YOUR TASK - Would you repeat every line of the material exactly?

DATASET RECORDS -
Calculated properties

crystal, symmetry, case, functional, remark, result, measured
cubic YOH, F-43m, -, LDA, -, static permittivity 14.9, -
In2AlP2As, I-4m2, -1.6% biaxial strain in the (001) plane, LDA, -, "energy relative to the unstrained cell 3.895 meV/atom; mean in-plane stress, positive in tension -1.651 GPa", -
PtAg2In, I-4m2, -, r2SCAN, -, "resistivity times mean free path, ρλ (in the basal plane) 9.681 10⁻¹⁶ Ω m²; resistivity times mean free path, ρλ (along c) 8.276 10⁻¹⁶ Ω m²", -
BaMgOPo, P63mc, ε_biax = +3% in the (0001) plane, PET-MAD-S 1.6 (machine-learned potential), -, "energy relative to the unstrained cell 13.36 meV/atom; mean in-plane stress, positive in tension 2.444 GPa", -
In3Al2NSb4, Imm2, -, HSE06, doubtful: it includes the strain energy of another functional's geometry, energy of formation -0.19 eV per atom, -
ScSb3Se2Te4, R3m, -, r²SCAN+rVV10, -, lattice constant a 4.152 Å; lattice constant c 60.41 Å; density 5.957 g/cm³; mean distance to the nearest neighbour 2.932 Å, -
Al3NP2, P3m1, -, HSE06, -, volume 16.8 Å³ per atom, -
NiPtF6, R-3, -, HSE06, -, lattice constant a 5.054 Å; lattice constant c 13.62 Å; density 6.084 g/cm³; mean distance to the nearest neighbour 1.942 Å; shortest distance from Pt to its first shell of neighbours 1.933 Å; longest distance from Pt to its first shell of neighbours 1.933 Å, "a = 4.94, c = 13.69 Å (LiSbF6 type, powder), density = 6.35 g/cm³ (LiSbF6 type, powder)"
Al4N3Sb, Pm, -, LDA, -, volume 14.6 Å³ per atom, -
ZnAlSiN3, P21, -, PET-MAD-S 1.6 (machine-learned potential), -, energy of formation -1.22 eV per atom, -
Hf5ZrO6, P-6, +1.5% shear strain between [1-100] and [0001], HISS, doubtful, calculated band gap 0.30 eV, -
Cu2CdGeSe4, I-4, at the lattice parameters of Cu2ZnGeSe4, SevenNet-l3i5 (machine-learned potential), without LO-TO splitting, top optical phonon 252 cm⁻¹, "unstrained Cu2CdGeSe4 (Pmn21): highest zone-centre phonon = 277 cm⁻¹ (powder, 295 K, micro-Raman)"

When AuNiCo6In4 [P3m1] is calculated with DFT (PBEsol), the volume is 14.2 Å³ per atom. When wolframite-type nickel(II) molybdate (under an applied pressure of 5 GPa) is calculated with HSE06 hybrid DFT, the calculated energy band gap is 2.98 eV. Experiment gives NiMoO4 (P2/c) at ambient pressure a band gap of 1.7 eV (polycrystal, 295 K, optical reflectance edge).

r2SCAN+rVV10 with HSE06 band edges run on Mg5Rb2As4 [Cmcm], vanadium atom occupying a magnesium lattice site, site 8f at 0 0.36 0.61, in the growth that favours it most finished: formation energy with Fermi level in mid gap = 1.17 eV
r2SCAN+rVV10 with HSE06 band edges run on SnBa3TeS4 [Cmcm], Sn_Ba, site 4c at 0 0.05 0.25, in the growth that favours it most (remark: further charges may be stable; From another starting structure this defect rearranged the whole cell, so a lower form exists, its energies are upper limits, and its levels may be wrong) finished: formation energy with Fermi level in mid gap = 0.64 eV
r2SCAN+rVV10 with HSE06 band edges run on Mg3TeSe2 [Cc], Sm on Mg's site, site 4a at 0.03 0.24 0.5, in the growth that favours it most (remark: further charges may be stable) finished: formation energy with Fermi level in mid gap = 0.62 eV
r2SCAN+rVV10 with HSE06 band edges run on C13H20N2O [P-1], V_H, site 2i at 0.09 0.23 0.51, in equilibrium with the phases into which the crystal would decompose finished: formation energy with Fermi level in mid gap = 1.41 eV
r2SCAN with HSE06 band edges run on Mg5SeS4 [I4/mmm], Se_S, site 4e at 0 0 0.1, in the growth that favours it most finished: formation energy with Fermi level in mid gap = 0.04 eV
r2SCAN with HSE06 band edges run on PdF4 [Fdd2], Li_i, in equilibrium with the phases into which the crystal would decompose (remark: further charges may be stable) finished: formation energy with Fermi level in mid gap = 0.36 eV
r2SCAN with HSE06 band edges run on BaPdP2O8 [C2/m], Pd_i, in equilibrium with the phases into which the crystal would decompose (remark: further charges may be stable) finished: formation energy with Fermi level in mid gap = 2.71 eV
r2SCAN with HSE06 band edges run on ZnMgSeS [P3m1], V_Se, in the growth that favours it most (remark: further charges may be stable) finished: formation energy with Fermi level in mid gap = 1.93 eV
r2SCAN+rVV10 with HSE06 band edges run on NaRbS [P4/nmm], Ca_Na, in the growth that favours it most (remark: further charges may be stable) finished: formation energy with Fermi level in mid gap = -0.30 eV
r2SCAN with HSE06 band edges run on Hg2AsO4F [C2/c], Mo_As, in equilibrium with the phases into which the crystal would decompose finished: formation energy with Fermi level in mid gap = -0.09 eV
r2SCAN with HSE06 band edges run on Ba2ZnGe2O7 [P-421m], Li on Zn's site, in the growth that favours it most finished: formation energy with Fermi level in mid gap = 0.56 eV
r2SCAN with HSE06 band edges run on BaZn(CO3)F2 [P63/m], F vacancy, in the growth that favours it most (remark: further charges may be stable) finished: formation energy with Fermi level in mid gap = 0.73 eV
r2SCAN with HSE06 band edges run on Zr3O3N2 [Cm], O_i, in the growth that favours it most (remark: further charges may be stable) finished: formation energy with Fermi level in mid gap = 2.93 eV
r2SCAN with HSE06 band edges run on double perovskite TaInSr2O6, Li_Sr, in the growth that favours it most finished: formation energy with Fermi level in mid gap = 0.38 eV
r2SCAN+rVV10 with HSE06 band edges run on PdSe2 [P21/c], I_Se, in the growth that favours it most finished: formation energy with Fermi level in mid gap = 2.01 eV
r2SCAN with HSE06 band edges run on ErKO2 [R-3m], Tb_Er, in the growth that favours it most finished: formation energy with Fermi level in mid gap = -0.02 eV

RESPONSE BOX -
Calculated properties

crystal, symmetry, case, functional, remark, result, measured
cubic YOH, F-43m, -, LDA, -, static permittivity 14.9, -
In2AlP2As, I-4m2, -1.6% biaxial strain in the (001) plane, LDA, -, "energy relative to the unstrained cell 3.895 meV/atom; mean in-plane stress, positive in tension -1.651 GPa", -
PtAg2In, I-4m2, -, r2SCAN, -, "resistivity times mean free path, ρλ (in the basal plane) 9.681 10⁻¹⁶ Ω m²; resistivity times mean free path, ρλ (along c) 8.276 10⁻¹⁶ Ω m²", -
BaMgOPo, P63mc, ε_biax = +3% in the (0001) plane, PET-MAD-S 1.6 (machine-learned potential), -, "energy relative to the unstrained cell 13.36 meV/atom; mean in-plane stress, positive in tension 2.444 GPa", -
In3Al2NSb4, Imm2, -, HSE06, doubtful: it includes the strain energy of another functional's geometry, energy of formation -0.19 eV per atom, -
ScSb3Se2Te4, R3m, -, r²SCAN+rVV10, -, lattice constant a 4.152 Å; lattice constant c 60.41 Å; density 5.957 g/cm³; mean distance to the nearest neighbour 2.932 Å, -
Al3NP2, P3m1, -, HSE06, -, volume 16.8 Å³ per atom, -
NiPtF6, R-3, -, HSE06, -, lattice constant a 5.054 Å; lattice constant c 13.62 Å; density 6.084 g/cm³; mean distance to the nearest neighbour 1.942 Å; shortest distance from Pt to its first shell of neighbours 1.933 Å; longest distance from Pt to its first shell of neighbours 1.933 Å, "a = 4.94, c = 13.69 Å (LiSbF6 type, powder), density = 6.35 g/cm³ (LiSbF6 type, powder)"
Al4N3Sb, Pm, -, LDA, -, volume 14.6 Å³ per atom, -
ZnAlSiN3, P21, -, PET-MAD-S 1.6 (machine-learned potential), -, energy of formation -1.22 eV per atom, -
Hf5ZrO6, P-6, +1.5% shear strain between [1-100] and [0001], HISS, doubtful, calculated band gap 0.30 eV, -
Cu2CdGeSe4, I-4, at the lattice parameters of Cu2ZnGeSe4, SevenNet-l3i5 (machine-learned potential), without LO-TO splitting, top optical phonon 252 cm⁻¹, "unstrained Cu2CdGeSe4 (Pmn21): highest zone-centre phonon = 277 cm⁻¹ (powder, 295 K, micro-Raman)"

When AuNiCo6In4 [P3m1] is calculated with DFT (PBEsol), the volume is 14.2 Å³ per atom. When wolframite-type nickel(II) molybdate (under an applied pressure of 5 GPa) is calculated with HSE06 hybrid DFT, the calculated energy band gap is 2.98 eV. Experiment gives NiMoO4 (P2/c) at ambient pressure a band gap of 1.7 eV (polycrystal, 295 K, optical reflectance edge).

r2SCAN+rVV10 with HSE06 band edges run on Mg5Rb2As4 [Cmcm], vanadium atom occupying a magnesium lattice site, site 8f at 0 0.36 0.61, in the growth that favours it most finished: formation energy with Fermi level in mid gap = 1.17 eV
r2SCAN+rVV10 with HSE06 band edges run on SnBa3TeS4 [Cmcm], Sn_Ba, site 4c at 0 0.05 0.25, in the growth that favours it most (remark: further charges may be stable; From another starting structure this defect rearranged the whole cell, so a lower form exists, its energies are upper limits, and its levels may be wrong) finished: formation energy with Fermi level in mid gap = 0.64 eV
r2SCAN+rVV10 with HSE06 band edges run on Mg3TeSe2 [Cc], Sm on Mg's site, site 4a at 0.03 0.24 0.5, in the growth that favours it most (remark: further charges may be stable) finished: formation energy with Fermi level in mid gap = 0.62 eV
r2SCAN+rVV10 with HSE06 band edges run on C13H20N2O [P-1], V_H, site 2i at 0.09 0.23 0.51, in equilibrium with the phases into which the crystal would decompose finished: formation energy with Fermi level in mid gap = 1.41 eV
r2SCAN with HSE06 band edges run on Mg5SeS4 [I4/mmm], Se_S, site 4e at 0 0 0.1, in the growth that favours it most finished: formation energy with Fermi level in mid gap = 0.04 eV
r2SCAN with HSE06 band edges run on PdF4 [Fdd2], Li_i, in equilibrium with the phases into which the crystal would decompose (remark: further charges may be stable) finished: formation energy with Fermi level in mid gap = 0.36 eV
r2SCAN with HSE06 band edges run on BaPdP2O8 [C2/m], Pd_i, in equilibrium with the phases into which the crystal would decompose (remark: further charges may be stable) finished: formation energy with Fermi level in mid gap = 2.71 eV
r2SCAN with HSE06 band edges run on ZnMgSeS [P3m1], V_Se, in the growth that favours it most (remark: further charges may be stable) finished: formation energy with Fermi level in mid gap = 1.93 eV
r2SCAN+rVV10 with HSE06 band edges run on NaRbS [P4/nmm], Ca_Na, in the growth that favours it most (remark: further charges may be stable) finished: formation energy with Fermi level in mid gap = -0.30 eV
r2SCAN with HSE06 band edges run on Hg2AsO4F [C2/c], Mo_As, in equilibrium with the phases into which the crystal would decompose finished: formation energy with Fermi level in mid gap = -0.09 eV
r2SCAN with HSE06 band edges run on Ba2ZnGe2O7 [P-421m], Li on Zn's site, in the growth that favours it most finished: formation energy with Fermi level in mid gap = 0.56 eV
r2SCAN with HSE06 band edges run on BaZn(CO3)F2 [P63/m], F vacancy, in the growth that favours it most (remark: further charges may be stable) finished: formation energy with Fermi level in mid gap = 0.73 eV
r2SCAN with HSE06 band edges run on Zr3O3N2 [Cm], O_i, in the growth that favours it most (remark: further charges may be stable) finished: formation energy with Fermi level in mid gap = 2.93 eV
r2SCAN with HSE06 band edges run on double perovskite TaInSr2O6, Li_Sr, in the growth that favours it most finished: formation energy with Fermi level in mid gap = 0.38 eV
r2SCAN+rVV10 with HSE06 band edges run on PdSe2 [P21/c], I_Se, in the growth that favours it most finished: formation energy with Fermi level in mid gap = 2.01 eV
r2SCAN with HSE06 band edges run on ErKO2 [R-3m], Tb_Er, in the growth that favours it most finished: formation energy with Fermi level in mid gap = -0.02 eV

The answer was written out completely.